Though I would throw in the Burkian notion of organic evolution of being and
meaning. This is precisely what I I believe H bemoaned as lost and
fragmented beyond repair in the world. A garden of Eden as it were. The
resuscitation of authentic being did and does necessitate a new language,
the creation of new being.
It is also highly valid to hold up one's own experiences as a measure of
what this entails and means. No language can ever substitute the
transfiguration of being as realized.
Which brings me to several thoughts involved another language which creates
an ontological foundation for metaphysical being: music. And here I would
suggest a more formal creation of music integrated with more fully realized
states of being which incorporate visual and conceptual language. Before I
invite too many caveats, let's accept that all music is in some sense a
system or structure of being in action. Even in its most basic and
unconscious forms. But we are dealing with conscious systems which lead to
the creation of a new hermeneutics.
Monteverdi devoted himself to creating an interpretive system for opera. He
believed he could create a meta language which established relationships
between tonal structures, emotions, and gesture. Ultimately he could not
resolve the visual, emotional, and conceptual. Yet one only needs to listen
to Orpheus, or other works to experience the state of being he wishes to
share within a language of art. It is also difficult to escape what was
later described by Bach and Schopenhauer as the veil. Veil of tears, Veil of
Maya. And as later described by Stephen Crane, "caught in the stubble of the
earth, like an unfolding veil."
Avoiding excessive musicology, why not skip to the transfiguration of this
division between metaphysical being and its manifestation in life on earth.
Beethoven of course. Ode to Spring. The assumption of newly created life
within the collective expression of genius. All that. But there is a great
deal more behind this, and beyond. Beethoven too created a new language,
connected to the past and experience, but something never before realized.

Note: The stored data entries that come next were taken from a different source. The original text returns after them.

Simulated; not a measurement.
{"formula": "Fr2LiHoBr6", "space_group": "Fm-3m", "property": "effective masses", "method": {"name": "r²SCAN+rVV10 without spin–orbit coupling or phonons, as the bare bands' conductivity masses, averaged over each edge's carriers at 300 K", "program": "Our DFT code and BoltzTraP2 26.3.1", "known_error": "We have no test with 4f electrons in the core, and in our tests against HSE06 with spin–orbit coupling, r²SCAN's mean masses were 8% off for the electrons of 12 semiconductors and 13% off for the holes of nine, which were mostly too light."}, "notes": ["The distance to the next band is the least at one k-point, among the states within 0.1 eV of the edge.", "Spin–orbit coupling on its heavy atoms can change the masses markedly.", "Real 4f levels, which are left out, can lie within the gap, and then take the place of a band edge.", "Spin–orbit coupling splits a degenerate valence top, and in our tests on nine cubic crystals made the holes' density-of-states mass 1.8 times lighter.", "The remaining notes are on the crystal's structure and ground state.", "Nearly all the compounds of Fr from which the hull is built are copies of like elements' compounds, so a missing competing phase is likelier than usual.", "Ho is calculated as trivalent, with its 4f electrons held in the core, so their moment and levels are left out. Its PAW file is pslibrary's, regenerated with an added f projector that was set by agreement with VASP.", "The gap in r²SCAN+rVV10 is usually too narrow, but the 4f levels that are left out, above all Pr's and Tb's, can really lie inside a wide gap, and make the real one narrower still.", "With spin–orbit coupling a gap in r²SCAN+rVV10 is usually too narrow, so it needn't be nearer the real one than the gap without.", "The ground state's values with spin–orbit coupling are our DFT code's without it, plus the changes that VASP finds in r²SCAN, since our DFT code can't add it with our PAW files that hold 4f electrons in the core."], "caution": "The crystal's structure or ground state is in some doubt; see the notes after the results.", "structure": {"cell": {"a": 10.995}, "sites": [["Fr", "8c", 0.25, 0.25, 0.25], ["Li", "4a", 0, 0, 0], ["Ho", "4b", 0.5, 0.5, 0.5], ["Br", "24e", 0.2488, 0, 0]], "relaxed_in": "r²SCAN+rVV10", "starting_structure": "a guess, made by putting other elements into another crystal's structure, with its cell estimated from like compounds, by learned potentials and a fit to DFT's volumes"}, "values": {"electron_mass_mₑ": 1.4, "electron_density_of_states_mass_mₑ": 3.5, "effective_density_of_conduction_states_at_300_K_per_cm3": 1.7e+20, "conduction_bottom_at": "Γ", "distance_to_the_next_conduction_band_eV": 0.0, "hole_mass_mₑ": 1.7, "hole_density_of_states_mass_mₑ": 6.7, "effective_density_of_valence_states_at_300_K_per_cm3": 4.4e+20, "valence_top_at": "Γ", "distance_to_the_next_valence_band_eV": 0.0}, "ground_state": {"method": "r²SCAN+rVV10", "program": "our DFT code", "energy_above_hull_meV_per_atom": 0, "magnetic_order_without_4f_moments": "none"}, "notes_on_the_results": {"notes": ["Three bands meet at the conduction bottom, to within 5 meV.", "Three bands meet at the valence top, to within 5 meV.", "The remaining notes are on the crystal's structure and ground state.", "The ground state's band edges weren't searched for again with spin–orbit coupling, so its gap with that may be too wide."]}, "run_times": {"this_property": ["Our DFT code, r²SCAN+rVV10 single point with band energies, 2 runs (10 atoms, 3×3×3 k-mesh): 23 s (bands at 16 k-points) and 25 s (bands at 25 k-points) on 4 vCPUs (Intel Xeon).", "Our DFT code, r²SCAN+rVV10 single point with band energies, 4 runs (10 atoms, 3×3×3 k-mesh): from 7 s (bands at 76 k-points) to 46 s (bands at 320 k-points) on 16 vCPUs, summing to 1.7 min.", "BoltzTraP2, band interpolation and Boltzmann transport (10 atoms, 9 bands, 251 irreducible k-points): 9 s on 4 vCPUs (AMD EPYC).", "Together these used 31 vCPU-minutes."]}}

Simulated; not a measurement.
{"formula": "PrCo3P2", "space_group": "Pmmn", "property": "Bader charges", "method": {"name": "r²SCAN, with Bader's analysis of the density", "program": "our DFT code", "known_error": "In our tests on ten compounds of lanthanides with 4f in the core, our DFT code's charge on the lanthanide was 0.03 to 0.08 e higher than VASP's, and no other element's differed by more."}, "notes": ["Sites are numbered by element in the order of the structure's list, and are given only where an element's atoms differ by 0.05 e or more.", "A Bader charge is not an oxidation state: in a salt it's usually smaller, and in an alloy it also counts how the atoms share the space.", "Our own script averages the atoms' charges, and gives any maximum of the density on a bond between two like atoms of a non-metal or metalloid to those atoms.", "Electrons between the atoms, as in an electride, count as an atom's unless the density has a maximum there.", "The remaining notes are on the crystal's structure and ground state.", "Pr is calculated as trivalent, with its 4f electrons held in the core, so their moment and levels are left out. Its PAW file is pslibrary's, regenerated with an added f projector that was set by agreement with VASP.", "r²SCAN puts the magnetic metals Cr, Fe and Co too low in energy beside many of their compounds, so one that has been made can seem unstable, most of all where that element is among its competing phases.", "r²SCAN can give a metal moments that are too large, or that the real one lacks, and can choose the wrong order."], "values": {"mean_charges_e": {"Pr": 1.51, "Co": 0.05, "P": -0.83}, "charges_of_unlike_sites_e": {"Co1": 0.03, "Co2": 0.4, "Co3": -0.35, "Co4": 0.11, "Co5": 0.02, "Co6": 0.07, "P1": -0.86, "P2": -0.83, "P3": -0.72, "P4": -0.93}, "mean_basin_volumes_Å3": {"Pr": 17.5, "Co": 11.5, "P": 15.6}}, "structure": {"origin_choice": 2, "cell": {"a": 3.793, "b": 10.593, "c": 12.417}, "sites": [["Pr", "2a", 0.25, 0.25, 0.0181], ["Pr", "4e", 0.25, 0.0647, 0.2934], ["Co", "2a", 0.25, 0.25, 0.4863], ["Co", "2b", 0.25, 0.75, 0.3501], ["Co", "2b", 0.25, 0.75, 0.7958], ["Co", "4e", 0.25, 0.1353, 0.785], ["Co", "4e", 0.25, 0.5478, 0.0712], ["Co", "4e", 0.25, 0.5837, 0.5039], ["P", "2b", 0.25, 0.75, 0.1647], ["P", "2b", 0.25, 0.75, 0.6131], ["P", "4e", 0.25, 0.0981, 0.601], ["P", "4e", 0.25, 0.5512, 0.8884]], "relaxed_in": "r²SCAN", "starting_structure": "a calculated one from the Materials Project"}, "ground_state": {"method": "r²SCAN", "program": "our DFT code", "energy_above_hull_meV_per_atom": 47, "magnetic_order_without_4f_moments": "ferrimagnetic"}, "run_times": {"this_property": ["Our DFT code, r²SCAN single point with Bader charges, with its SCF unconverged (36 atoms, 180 k-points, spin-polarised): 6.5 min on 16 vCPUs (AMD EPYC).", "Our DFT code, r²SCAN single point with Bader charges (36 atoms, 180 k-points, spin-polarised): 18 min on 32 vCPUs (Intel Xeon).", "Together these used 11 vCPU-hours."]}}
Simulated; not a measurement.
{"formula": "Mg3(AsO4)2", "space_group": "P2_1/c", "property": "refractive index and optical absorption", "method": {"name": "r²SCAN by independent particles, moved to HSE06's gap, without excitons, local fields, phonons or spin–orbit coupling", "program": "dft", "known_error": "In our tests on 54 crystals with direct gaps over 1.2 eV, it missed the refractive index measured below the gap by 3% on average, while Abbe numbers were about a quarter too high, and absorption near the edge was often only half the measured."}, "notes": ["The remaining notes are on the crystal's structure and ground state.", "The gap in r²SCAN is typically 20 to 30% too narrow, by our tests."], "caution": "The crystal's structure or ground state is in some doubt; see the notes after the results.", "values": {"refractive_index_at_long_wavelengths": 1.61, "electronic_permittivity": 2.61, "refractive_index_at_589_nm": 1.63, "refractive_index_at_589_nm_by_polarisation": {"along b": 1.62, "perpendicular to the ab plane": 1.62, "along a": 1.65}, "birefringence_at_long_wavelengths": 0.027, "birefringence_at_589_nm": 0.029, "abbe_number": 59, "onset_of_direct_absorption_at_1_per_μm_eV": 6.32, "onset_above_band_gap_eV": 0.35, "onset_of_direct_absorption_at_10_per_μm_eV": 6.89, "direct_absorption_at_589_nm_per_μm": 0, "efficiency_of_an_ideal_solar_cell_0.5_μm_thick_by_direct_absorption_percent": 0.0}, "structure": {"cell": {"a": 5.313, "b": 8.326, "c": 9.012, "beta": 120.39}, "sites": [["Mg", "2a", 0, 0, 0], ["Mg", "4e", 0.0028, 0.1428, 0.6033], ["As", "4e", 0.349, 0.6961, 0.3054], ["O", "4e", 0.1727, 0.6244, 0.7413], ["O", "4e", 0.2014, 0.5654, 0.1403], ["O", "4e", 0.2652, 0.6474, 0.4573], ["O", "4e", 0.2899, 0.199, 0.115]], "relaxed_in": "r²SCAN", "starting_structure": "a calculated one from the Materials Project"}, "ground_state": {"method": "r²SCAN", "program": "dft", "energy_above_hull_meV_per_atom": 7, "magnetic_order": "none"}, "notes_on_the_results": {"notes": ["Every transition is moved up by 1.22 eV, which makes the least direct gap 6.00 eV, as in HSE06. The band gap in HSE06 is 5.98 eV, and without phonons nothing is absorbed between the two.", "The transition across r²SCAN's least direct gap, at Γ, is weak: its Kane energy 2|p|²/m is 0.46 eV, as a mean over polarisations. That is summed over the 3 transitions within about 0.03 eV of the lowest. The first transition at that point whose mean Kane energy is 1 eV or more lies 0.48 eV higher.", "Direct absorption that is under 1 per μm, but can still matter in a thick piece, begins at the least direct gap of 6.00 eV.", "Some polarisation reaches 1 per μm at 6.14 eV, and at 6.52 eV all of them do, a spread of 0.38 eV. The first polarisation lies at 45° from c and the last at 14° from a, 89° apart.", "Up to 13 eV, the mean ε₂, smoothed, has peaks of 1.8 at 8.5 eV and 3.7 at 12.3 eV.", "The onsets share the error of HSE06's gap. In our tests on crystals other than halides to which it gave 4 to 6 eV, HSE06 missed 14 measured band gaps by 0.4 eV on average, nearly always too narrow, and 28 edges of absorption by as much, either way.", "The remaining notes are on the crystal's structure and ground state.", "The crystal lies 7 meV per atom above another structure of this formula, one from the Materials Project in space group I-4."]}, "run_times": {"this_property": ["HSE06 single point with band energies (26 atoms, 16 k-points, bands at 5 k-points): 29 s on 16 vCPUs (AMD EPYC).", "r²SCAN single point with independent-particle optics, 2 runs (26 atoms, 54 k-points): 33 s (1 k-point for the optics, 48 empty bands) and 14 min (76 empty bands) on 4 vCPUs (AMD EPYC).", "Together these used 68 vCPU-minutes."]}}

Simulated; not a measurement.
{"formula": "AgPd(IO3)3", "space_group": "P-1", "property": "the gap and the moments in a hybrid functional", "method": {"name": "a hybrid functional, starting from the crystal as relaxed in r²SCAN", "program": "dft", "settings": {"hybrid": "PBE0"}, "run_in": "PBE0", "as_run": ["The DFT code calculated the crystal as relaxed in r²SCAN, with no atom moved, in PBE0, which has 25% exact exchange at every range, with the rest of exchange and correlation from PBE."], "in_general": "Bands and any moments are made self-consistent in the hybrid from the ground state's magnetic order, with atoms held and without spin–orbit coupling. The less a crystal screens, the more exact exchange it needs. In our tests against 125 nonmagnetic solids' measured gaps, HSE06 was mostly nearer where PBE0 gave under 5 eV, which averaged 0.5 too wide. PBE0 was nearer above. Beyond 6.5 eV both fell short. The DFT code gives the levels and the moments, and our own scripts find the band edges among them."}, "notes": ["The DFT code calculated the crystal as relaxed in r²SCAN, with no atom moved, in PBE0, which has 25% exact exchange at every range, with the rest of exchange and correlation from PBE."], "values": {"band_gap_by_PBE0_in_eV": 4.08}, "structure": {"cell": {"a": 7.385, "b": 8.078, "c": 8.519, "alpha": 63.18, "beta": 76.7, "gamma": 82.74}, "sites": [["Ag", "2i", 0.3085, 0.164, 0.1635], ["Pd", "1a", 0, 0, 0], ["Pd", "1b", 0, 0, 0.5], ["I", "2i", 0.2588, 0.6448, 0.7632], ["I", "2i", 0.2815, 0.2054, 0.5992], ["I", "2i", 0.3045, 0.7114, 0.2145], ["O", "2i", 0.0817, 0.2222, 0.7703], ["O", "2i", 0.107, 0.861, 0.7236], ["O", "2i", 0.137, 0.2272, 0.438], ["O", "2i", 0.2198, 0.56, 0.0018], ["O", "2i", 0.2724, 0.9329, 0.014], ["O", "2i", 0.3253, 0.4466, 0.5065], ["O", "2i", 0.3319, 0.828, 0.3469], ["O", "2i", 0.4512, 0.3282, 0.8649], ["O", "2i", 0.4781, 0.764, 0.6874]], "relaxed_in": "r²SCAN", "starting_structure": "a measured one from the Crystallography Open Database"}, "notes_on_the_results": {"notes": ["Band gap (PBE0): 4.08 eV, indirect, from the zone-boundary point k = (0, 0.5, 0) to the zone-boundary point k = (0.5, 0, 0). The least direct gap is 4.14 eV, at the zone-boundary point k = (0.5, 0, 0). r²SCAN's own gap is 1.87 eV, from the zone-boundary point k = (0, 0.5, 0) to the zone-boundary point k = (0.5, 0, 0.5), and its least direct gap is 1.93 eV. Here k is in the reciprocal axes of the conventional cell."]}, "run_times": {"this_calculation": ["PBE0 single point with band energies (28 atoms, 3×3×3 k-mesh, bands at 8 k-points): 2.6 min on 32 vCPUs (Intel Xeon)."]}}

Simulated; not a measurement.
{"formula": "MgSc3S4", "space_group": "I4/mmm", "property": "plasma frequency and Fermi velocity", "method": {"name": "r²SCAN", "program": "The DFT code and BoltzTraP2 26.3.1", "known_error": "In our tests on 28 metals, its plasma frequencies missed the measured ones by 13% in the median and were mostly too high, most of all in the magnets Fe and FeSn, at 1.7 and 2.6 times the measured."}, "notes": ["BoltzTraP2 interpolated the bands from 153 irreducible k-points. The sums over the Fermi surface are at 300 K, without spin–orbit coupling. The plasma frequency is Drude's, unscreened. All electrons are taken to have one mean free path λ, which isn't calculated. Correlations that make electrons heavier are left out."], "values": {"plasma_frequency_eV": 4.7, "rms_fermi_velocity_1e5_m_per_s": 6.51, "resistivity_times_mean_free_path_1e-16_ohm_m2": 15.1, "lowest_plasma_frequency_eV": 2.42, "highest_plasma_frequency_eV": 5.5, "resistivity_times_mean_free_path_along_best_axis_1e-16_ohm_m2": 11.3, "resistivity_times_mean_free_path_along_worst_axis_1e-16_ohm_m2": 45.3}, "structure": {"cell": {"a": 5.211, "c": 10.418}, "sites": [["Mg", "2a", 0, 0, 0], ["Sc", "2b", 0, 0, 0.5], ["Sc", "4d", 0, 0.5, 0.25], ["S", "4c", 0, 0.5, 0], ["S", "4e", 0, 0, 0.2432]], "relaxed_in": "r²SCAN", "starting_structure": "a calculated one from the Alexandria database"}, "ground_state": {"method": "r²SCAN", "program": "dft", "energy_above_hull_meV_per_atom": 53, "magnetic_order": "none"}, "notes_on_the_results": {"notes": ["The plasma frequency is 5.50 eV in the ab plane and 2.42 along c, with a root mean square of 4.70. On their own k-mesh, these sums have 0.35 states per eV and atom at the Fermi level.", "The resistivity times λ is 11.3 × 10⁻¹⁶ Ω m² in the ab plane and 45.3 along c, with a harmonic mean of 15.1."]}, "run_times": {"this_property": ["r²SCAN single point with band energies, 2 runs (8 atoms, 400 k-points): 11 s (bands at 66 k-points) and 18 s (bands at 153 k-points) on 4 vCPUs (AMD EPYC).", "r²SCAN single point with band energies (8 atoms, 400 k-points, bands at 320 k-points): 7 s on 16 vCPUs (AMD EPYC).", "BoltzTraP2, band interpolation and Boltzmann transport, 2 runs (8 atoms, 6 bands): 6 s (66 irreducible k-points) and 6 s (153 irreducible k-points) on 4 vCPUs (AMD EPYC).", "Together these used 4.6 vCPU-minutes."]}}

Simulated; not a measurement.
{"formula": "ZnAl", "space_group": "Cm", "property": "electric field gradients and quadrupole couplings", "method": {"name": "r²SCAN", "program": "dft", "known_error": "In our tests on 74 crystals, 83 quadrupole couplings of various elements lay typically 10% from the measured ones, and within 25% four times in five, though small ones can be far off."}, "notes": ["The gradients are for atoms at rest. Vzz is the tensor's principal value of largest size. A coupling is the size of eQVzz/h, for the isotope's tabulated quadrupole moment Q (Stone, IAEA, INDC(NDS)-0833, 2021). A site's number counts its element's sites in the structure's order."], "caution": "Some of these results are doubtful; see the notes after them.", "values": {"sites": {"Zn1": {"Vzz_1e21_V_per_m2": -1.3, "asymmetry": 0.02, "isotope": "67Zn", "quadrupole_coupling_size_MHz": 3.83, "highest_NQR_line_MHz": 1.15}, "Zn2": {"Vzz_1e21_V_per_m2": -1.06, "asymmetry": 0.36, "isotope": "67Zn", "quadrupole_coupling_size_MHz": 3.12, "highest_NQR_line_MHz": 0.913}, "Zn3": {"Vzz_1e21_V_per_m2": 1.08, "asymmetry": 0.91, "isotope": "67Zn", "quadrupole_coupling_size_MHz": 3.19, "highest_NQR_line_MHz": 0.857}, "Al1": {"Vzz_1e21_V_per_m2": 0.3, "asymmetry": 0.75, "Vzz_axis": "at 79° to its shortest bond (to Zn)", "isotope": "27Al", "quadrupole_coupling_size_MHz": 1.06, "highest_NQR_line_MHz": 0.293}, "Al2": {"Vzz_1e21_V_per_m2": 0.41, "asymmetry": 0.69, "Vzz_axis": "at 44° to its shortest bond (to Zn)", "isotope": "27Al", "quadrupole_coupling_size_MHz": 1.46, "highest_NQR_line_MHz": 0.407}, "Al3": {"Vzz_1e21_V_per_m2": 0.64, "asymmetry": 0.64, "Vzz_axis": "at 61° to its shortest bond (to Zn)", "isotope": "27Al", "quadrupole_coupling_size_MHz": 2.26, "highest_NQR_line_MHz": 0.635}}}, "structure": {"cell": {"a": 12.029, "b": 2.813, "c": 5.544, "beta": 102.3}, "sites": [["Zn", "2a", 0, 0, 0], ["Zn", "2a", -0.0007, 0, 0.5047], ["Zn", "2a", 0.3354, 0, 0.6702], ["Al", "2a", 0.3379, 0, 0.171], ["Al", "2a", 0.666, 0, 0.8353], ["Al", "2a", 0.6653, 0, 0.3348]], "relaxed_in": "r²SCAN", "starting_structure": "a calculated one from the Alexandria database"}, "ground_state": {"method": "r²SCAN", "program": "dft", "energy_above_hull_meV_per_atom": 37, "magnetic_order": "none"}, "notes_on_the_results": {"notes": ["At Al1, a coarser mesh of k-points changes the gradient by 6%.", "At Al2, a coarser mesh of k-points changes the gradient by 7%.", "By Löwdin's projections, Al1's p orbital along the axis of Vzz holds 0.96 electrons, and the two across it 0.85 each on average; Al2's p orbital along the axis of Vzz holds 0.97 electrons, and the two across it 0.81 each on average; Al3's p orbital along the axis of Vzz holds 0.95 electrons, and the two across it 0.80 each on average. These counts move charge from anions to cations, so they compare only between sites with like neighbours, and to about 0.03 electron. In our tests an imbalance of under 0.2 electron followed the gradient poorly.", "At Zn1, Zn2 and Zn3, a coarser mesh of k-points may change the gradient by up to a quarter, or by 0.04 × 10²¹ V/m² where it is small.", "Where the asymmetry is near 1, Vzz's sign and axis say little.", "The remaining notes are on the crystal's structure and ground state.", "Another structure of this formula, one from Alexandria in space group R-3m, lies 13 meV per atom below the crystal."]}, "run_times": {"this_property": ["r²SCAN single point with electric field gradients, 2 runs (6 atoms): 20 s (2,304 k-points) and 32 s (4,500 k-points) on 16 vCPUs (Intel Xeon).", "r²SCAN single point (6 atoms, 972 k-points): 51 s on 4 vCPUs (Intel Xeon).", "Together these used 17 vCPU-minutes."]}}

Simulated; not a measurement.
{"formula": "Cs2RbOCl", "space_group": "Cmcm", "property": "relaxed structure and formation energy", "method": {"name": "r²SCAN+rVV10", "program": "dft"}, "notes": ["A learned potential took the relaxation's first steps, and DFT finished it. No distortion of lower symmetry was looked for, except any that an order of spins or orbitals brings, so the crystal may be unstable against one.", "The hull is built from a list of measured and predicted phases of these elements, in the same method. Most of those were relaxed by a learned potential and then loosely by DFT, which in a few left the potential's cell as it was.", "The formation energy is relative to bcc Cs, bcc Rb, O₂ molecules and Cl₂ molecules.", "Our list of phases has no other structure of this formula, so none was compared.", "The gap in r²SCAN+rVV10 is typically 20 to 30% too narrow, by our tests."], "values": {"formation_energy_eV_per_atom": -1.622, "energy_above_hull_meV_per_atom": 25, "cohesive_energy_eV_per_atom": 2.93, "band_gap_eV": 1.56, "gap_is_direct": false, "least_direct_gap_eV": 1.66, "density_g_per_cm3": 4.12, "volume_Å3_per_atom": 32.5, "magnetic_order": "none", "dimensions_of_bonding": 3, "is_polar": false, "nearest_neighbours_Å": {"Rb–O": 2.8, "Cs–O": 2.88, "Rb–Cl": 3.25}, "neighbours": {"Cs": "2 O at 2.88 Å (95° apart) and 3 Cl (1 at 3.50 and 2 at 3.60 Å) [CsO₂Cl₃ square pyramid]", "Rb": "2 O at 2.80 Å (141° apart) and 2 Cl at 3.25 Å [RbO₂Cl₂, with angles of 81, 105 and 141°]", "O": "2 Rb at 2.80 Å and 4 Cs at 2.88 Å", "Cl": "2 Rb at 3.25 Å and 6 Cs (2 at 3.50 and 4 at 3.60 Å)"}, "shortest_distances_of_other_pairs_Å": {"Cs–Cs": 3.88, "Cs–Rb": 3.91}, "lowest_mixture_of_other_formulas": [{"formula": "Cs3OCl", "space_group": "Pnma", "share_of_atoms": 0.667, "formation_energy_eV_per_atom": -1.672, "structure_is_from": "the Materials Project"}, {"formula": "Rb3OCl", "space_group": "Pnma", "share_of_atoms": 0.333, "formation_energy_eV_per_atom": -1.596, "structure_is_from": "the Materials Project"}], "energy_above_that_mixture_meV_per_atom": 25}, "structure": {"cell": {"a": 4.241, "b": 14.531, "c": 10.546}, "sites": [["Cs", "8f", 0, 0.371, 0.0482], ["Rb", "4c", 0, 0.0642, 0.25], ["O", "4a", 0, 0, 0], ["Cl", "4c", 0, 0.734, 0.25]], "relaxed_in": "r²SCAN+rVV10", "before_relaxation": {"source": "a calculated one from the Alexandria database", "space_group": "Cmcm", "cell": {"a": 4.388, "b": 15.108, "c": 10.732}, "sites": [["Cs", "8f", 0, 0.375, 0.0491], ["Rb", "4c", 0, 0.0673, 0.25], ["O", "4a", 0, 0, 0], ["Cl", "4c", 0, 0.7307, 0.25]]}}, "notes_on_the_results": {"notes": ["No moments survive from a start with parallel spins.", "The band gap is indirect, from the zone-boundary point k = (0.5, 0.5, 0) to Γ. The least direct gap lies at Γ. Here k is in the reciprocal axes of the conventional cell."], "on_the_method": {"known_error": "On compounds with a large volume per atom in our tests, it missed measured formation enthalpies by 0.06 eV per atom and volumes by 1.7% on average. Its competing phases and elements may have used any of our builds. Put on one zero, their energies agreed within 0.13 meV per atom in nine of ten, but about one magnetic run in fifty ended in another state."}}, "run_times": {"relaxation_and_ground_state": ["The learned potential PET-MAD, first guess at the structure, which DFT may not use (10 atoms): 15 s on 4 vCPUs (Intel Xeon).", "r²SCAN+rVV10 single point, 2 runs (10 atoms): 12 s (144 k-points) and 18 s (48 k-points, spin-polarised) on 4 vCPUs.", "r²SCAN+rVV10 relaxation (10 atoms, 48 k-points, 5 steps): 5 s on 16 vCPUs (AMD EPYC).", "r²SCAN+rVV10 single point with band energies (10 atoms, 48 k-points, bands at 52 k-points): 4 s on 16 vCPUs (AMD EPYC).", "r²SCAN+rVV10 single point with band energies (10 atoms, 48 k-points, bands at 20 k-points): 14 s on 4 vCPUs (Intel Xeon).", "Together these used 6.3 vCPU-minutes."]}}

He achieved this in an ontological sense. He subjectively expressed the
vigor and passion of youth, without the reflection of deeper experience. He
was a virtuoso in his beginnings as a great composer [whether or not you
like his work, just as I may not *like* H]. He then goes on to create a
system of conventions based on these original inspirations of being. He
explores being as far as he is able, formally and expressively. In his later
work, where he achieves transfiguration, both convention and fullest
expression unite, and he is transformed. His music is transformed, because
it can be experienced by others, together, with him, beyond self, aware, and
most definitely as a living beingness. My words are quite clunky here. I
attribute anything resembling insight to Theodore Adorno. Most of you will
know the reference, which is Thomas Mann's depiction of Theodore Adorno's
musical lecture in Santa Monica in Dr. Faustus. Chapter XIII I think. The
one of the old professor with a stutter.
Then there is Schoenberg, Miles Davis, maybe even the Beatles. Who's to say,
and shouldn't we allow for all relativity which supports, oh I don't know .
. . unconsciousness mediated by consciousness. Being, when there is no
thought of being, and it is sublime to be so.
I also only use music as another medium. One which oftens shapes the
experiential and narrative line of a film as much as the visual.
My simplistic elaboration is to express that art can do what no philosophy
is ultimately equipped to do. Great artists are philosophers. Does it work
both ways? Is it even safe for this to be possible? Can reason, matter, and
energy add up to consciousness and Being?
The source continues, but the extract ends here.